WHAT YOU SHOULD DO:
Among the records below, find the lines that hold the word "volume" and report how many there are, with no other words.

::: SUPPLIED ENTRIES :::

| Formula | Case | Functional | Remark | ¹⁷O QCC (C_Q) [MHz] | Quadrupolar asymmetry |
|---|---|---|---|---|---|
| low-density amorphous structure of InGaZnO$_{4}$ at 5.24 grams per cubic centimetre | O atom (neighbours Ga at 1.84 Å (which has 4 O), Ga at 1.84 Å (4 O), In at 2.50 Å (5 O); 2.35 Å from the defect) at interstitial H (charge -1; as H on metal; nearest metals In at 1.8 Å, In at 1.9 Å, Zn at 2.6 Å, Ga at 2.8 Å and In at 3.4 Å) | LAK on r²SCAN geometries | such values missed their lab check; a learned potential made the glass; usually not the lowest form at this charge; includes a lasting rearrangement of the glass | 5.39 | 0.37 |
First-principles data

Hf4NiAs (P4/mcc) by r2SCAN meta-GGA → volume per atom 18.5 A^3/atom
Co5Al4Ge (#123) by MACE-MPA-0 (machine-learned potential) → polycrystalline shear modulus in the Voigt-Reuss-Hill approximation 101.2 GPa, E_Hill 258.2 GPa, stiffness matrix element C11 289.4 GPa, stiffness matrix element C12 147.7 GPa, stiffness matrix element C13 140.1 GPa, stiffness matrix element C33 296.0 GPa
AlGaSe3 (Pmm2) by GGA-PBEsol → directionally averaged hole effective mass (harmonic mean) 0.673 mₑ
Al4CN2S (I-42m) by HSE06 hybrid DFT → bulk modulus K 161 GPa
MoPt5Cu4 (#123), -1% (001) biaxial strain by EAM (force field) → volume per atom 13.4 A^3/atom
MgAg2SnSe4 (I-42m), +0.75% biaxial strain in the (110) plane by HSE06 hybrid DFT → a 5.945 angstrom, unit cell dimension c 12.58 angstrom, density 5.038 g/cm3, average nearest-neighbor distance 2.588 angstrom, smallest first-neighbour distance of selenium 2.552 angstrom, d_max from Se to its first coordination shell 2.673 angstrom
SbAs3S4Te2 (#8), lattice parameters set to SbGa3S4Te2 values by r2SCAN meta-GGA → m_e* 0.56 mₑ
MnRuPt6 (#225) by r2SCAN meta-GGA (remark: doubtful) → D(E) averaged from about 0.4 eV below to about 0.4 eV above E_F 0.888 states/eV per atom
Cu5PtNi2 (#139) by HSE06 hybrid DFT → stiffness matrix element C33 196.8 GPa, stiffness matrix element C44 100.3 GPa, Poisson's ratio (Voigt–Reuss–Hill average) 0.340, longitudinal acoustic velocity (polycrystalline average) 4.731 km/s, speed of sound (shear waves, polycrystal) 2.327 km/s, Debye temperature from elastic wave velocities 340.0 K
AuVF6 (#148) by PET-MAD-S 1.6+D3(BJ) (machine-learned potential) → frequency of the lowest Γ-point optical mode (negative values denote imaginary frequencies) 57.01 cm-1
V2NbGe2 (#127) by GGA-PBEsol → volume per atom 14.6 A^3/atom
Nb3Mn5Co3Zn (#156) by GGA-PBEsol → net magnetic moment μ 0.09 Bohr magnetons per atom
SrYAuSe3 (#63) by SCAN+rVV10 (remark: doubtful: it includes the strain energy of another functional's geometry) → ΔH_f -1.68 eV per atom
TaMnPd6 (P4/mmm) by GGA-PBEsol → a 5.503 angstrom, unit cell dimension c 3.872 angstrom, density 12.38 g/cm3, average nearest-neighbor distance 2.735 angstrom
HfTi3Sn2 (P-3m1), P-3m1 order with 43% unlike pairs by DFT-LDA → D(E) averaged from about 0.4 eV below to about 0.4 eV above E_F 0.948 states/eV per atom
Mn2Ni2PdCu (#107) by PET-OMat-S (machine-learned potential) → largest normal-mode wavenumber at the simulation cell's Brillouin-zone center 258.4 cm-1, total energy with respect to the I4/mmm configuration with 67% unlike-atom pairs 0.366 meV atom⁻¹
MgZn2O3 (#156) by GGA-PBEsol → frequency of the lowest Γ-point optical mode (negative values denote imaginary frequencies) 54.88 cm-1
FePt6Ag (#123) by GGA-PBEsol → density 18.73 g/cm3, average nearest-neighbor distance 2.712 angstrom, a 3.900 angstrom, unit cell dimension c 7.774 angstrom, average nearest-neighbor distance at the 12-coordinate Ag site 2.793 angstrom
MnAu3 (#139) by MS-B86bl (remark: not the ground state) → net magnetic moment μ 1.13 Bohr magnetons per atom
UAuSb2 (#129), biaxially strained by +3% in the (001) plane, cell otherwise fixed by r2SCAN meta-GGA → net magnetic moment μ 0.00 Bohr magnetons per atom; vs experimental value: unstrained UAuSb2 (P4/nmm): saturation moment per atom 0.2 μB (1.9 K, spontaneous magnetization)
SrTiV2O8 (#164), relaxed from P-3 by r2SCAN meta-GGA → ΔH_f -2.98 eV per atom
Ir3Co4 (#160), uniaxial strain ε = +2% along [1-100] by r2SCAN meta-GGA → net magnetic moment μ 1.17 Bohr magnetons per atom
Sr4Ni3PtIn4 (Pm) by GGA-PBEsol → D(E) averaged from about 0.4 eV below to about 0.4 eV above E_F 0.617 states/eV per atom
HfVO4 (P-421m), on the lattice of HfNbO4 by TPSS → calculated bandgap energy 0.00 eV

ordered In0.25Ga0.75N [P3m1]
functional: r²SCAN
distance to the next valence band: 0.00 eV

ScCo2SiC [Cmcm]
functional: r²SCAN
mean interband ε2 from 800 to 2500 nm: 27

Computed values

[vdW-DF-C09] tetragonal WRuCu (I4mm, no. 107), +1% (110) biaxial strain: density of states within about 0.2 eV of the Fermi level = 0.938 states/eV per atom, mean Fermi velocity = 2.154 10⁵ m/s
[PBEsol+SOC] rhombohedral Sc2FeCo3 (R-3m, no. 166): calculated band gap = 0.0 eV
[r2SCAN] SbP (C2/m), at 0.5 GPa: volume = 27 Å³ per atom
[PBEsol] Hf3Ru (Pm-3n): density of states within about 0.2 eV of the Fermi level = 1.162 states/eV per atom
Computed values

[HSEsol] GaB3N2P2, sheet, +1% uniaxial strain in its plane, at right angles to a shortest lattice vector (remark: doubtful): conduction band minimum below the vacuum level = 3.28 eV
[DFT (r2SCAN)] RbSmO2 in R-3m, +0.75% uniaxial strain along [0001]: density of electronic states g(E) within roughly 0.2 eV on either side of the Fermi level = 1.322 states/eV per atom, Fermi-surface average of vF = 0.244 10⁵ m/s, spin polarization near EF = 100 %, largest atomic spin magnetic moment = 4.882 μ_B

:::

RESULT FOR THIS TASK:
4